Well, back to this graduation thing.
Once the parade and ceremonial fuferaw were done, families mingled and waited to greet and congratulate their graduates. Spouse looked around us with keen interest and observed "Look at all the little Pickaninnies!" I have no idea if I've even spelled that correctly, and spell-check isn't saying.
Mum looked pained...but I must have looked as confused as a dog with a grape...what the heck was a...whatever it was she said??
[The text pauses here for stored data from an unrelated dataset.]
{"formula": "(10-11) Cu3Ge surface", "sg": "P63/mmc, hexagonal", "case": "film thickness 12.2 Å", "xc": "LDA (VWN)", "remark": "doubtful: it includes the strain energy of another functional's geometry", "surface energy [J/m²]": 1.55}
{"formula": "MgGeF4", "sg": "P1", "case": "sheet, 1 layer", "xc": "DFT (LDA)", "theoretical band gap [eV]": 5.38}
{"formula": "WPd12In3", "sg": "P4/mmm, tetragonal", "xc": "DFT-HSE06", "density of states within about 0.4 eV of the Fermi level [states/eV per atom]": 0.296}
{"formula": "InAl2P2Sb", "sg": "Imm2, orthorhombic", "xc": "PET-OMat-S (machine-learned potential)", "remark": "without LO-TO splitting", "top optical phonon [cm⁻¹]": 391}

Simulation summary

[DFT-r2SCAN] BaYAlTiO6 in Pc: ΔH_f = -3.44 eV atom⁻¹
[DFT-HSE06] AgBe2InTe4 in I-42m: ΔH_f = -0.40 eV atom⁻¹
[DFT-r2SCAN] KLaSn3Se5 in R3m: ΔH_f = -1.07 eV atom⁻¹
[r²SCAN+rVV10] Pr4BiPdTe3 in R3m: ΔH_f = -1.42 eV atom⁻¹
[DFT-r2SCAN] LiSb3O8 in P2_1/c: ΔH_f = -1.65 eV atom⁻¹
[DFT-r2SCAN] CuGeSiAsTe in P21/c: ΔH_f = -0.04 eV atom⁻¹
[DFT-r2SCAN] Hf2Ru4SnGe in R-3m: ΔH_f = -0.69 eV atom⁻¹
[r²SCAN+rVV10] PoTe2 in P-3m1: ΔH_f = -0.02 eV atom⁻¹
[r²SCAN+rVV10] alpha-AgGaO2 in R-3m: ΔH_f = -1.46 eV atom⁻¹
[DFT-PBEsol] Rh2Ir in P6_3/mmc: ΔH_f = 0.01 eV atom⁻¹
[DFT-HSE06] LaZnPO in R-3m: ΔH_f = -2.01 eV atom⁻¹
[r²SCAN+rVV10] BiInTe2 in R-3m: ΔH_f = -0.29 eV atom⁻¹
[r²SCAN+rVV10] BaPb4Se5 in I4/m: ΔH_f = -1.00 eV atom⁻¹
[DFT-PBEsol] Li3NiIr5Zn in Cm: ΔH_f = -0.16 eV atom⁻¹
[DFT-r2SCAN] Mn2Sn in P31m: ΔH_f = 0.03 eV atom⁻¹
[DFT-r2SCAN] ZrNbC2 in P4/mmm: ΔH_f = -0.81 eV atom⁻¹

I had sense enough to bite my tongue until Mum and I were alone...but it wasn't easy. Since I was a child, I have loved words and have never been afraid to ask what a new one means and how I might best use it. Pickaninny sounded like something delightful, festive, like...balloons, or pantaloons, or Calliope, and I wanted to roll it around on my tongue, savor it, feel it fizz and pop before releasing it to the delight of would-be listeners. However, I couldn't use a word I didn't know...I have such a resentment towards people who misuse my beautiful language, I won't be one of them - never let it be said I abuse the language...if I've done something wrong it is most likely from ignorance, and I won't be the least upset to be shown how I've erred and how I may right myself.
So...Pickaninny. What was it? Did it taste good? Could it fly? Was it a hitherto unknown article of clothing? What, what??
Once we were alone, I asked Mum about the word, about its meaning and why she looked so peculiar when Spouse said it.
And she told me...bless her, my Mum, who knew I had as much idea of what bigotry was about as a babe would have as to the mechanics of an internal combustion engine...she explained that the word was...derogatory.
My grandmother didn't use it with hatred or irony, just with the ease of her years and generation, but still...
Except in telling this story a time or two (usually to illustrate a point about how easily one may enact bigotry, how unconscious it can be), I've never used the word. It's there, in my personal lexicon, along with a few other unpleasant and unspoken epithets, but it languishes.
What prompted this jaunt down memory lane? Another blogger wrote about her recent experience with an older customer who expressed, much as my grandmother did, bigoted sentiments with the ease and familiarity of her generation...not with rancor, or hatred, but out of a habit born of her times. It reminded me of that day, and how surprised I was to learn that anyone had ever been judged as less-than because of pigmentation.
I'm still surprised by it, and I have been living in Redneck Central for nearly a quarter of a century, now.
You know, I think I'll get out the dictionary and look that word up as I don't remember the origin (never having used the word myself).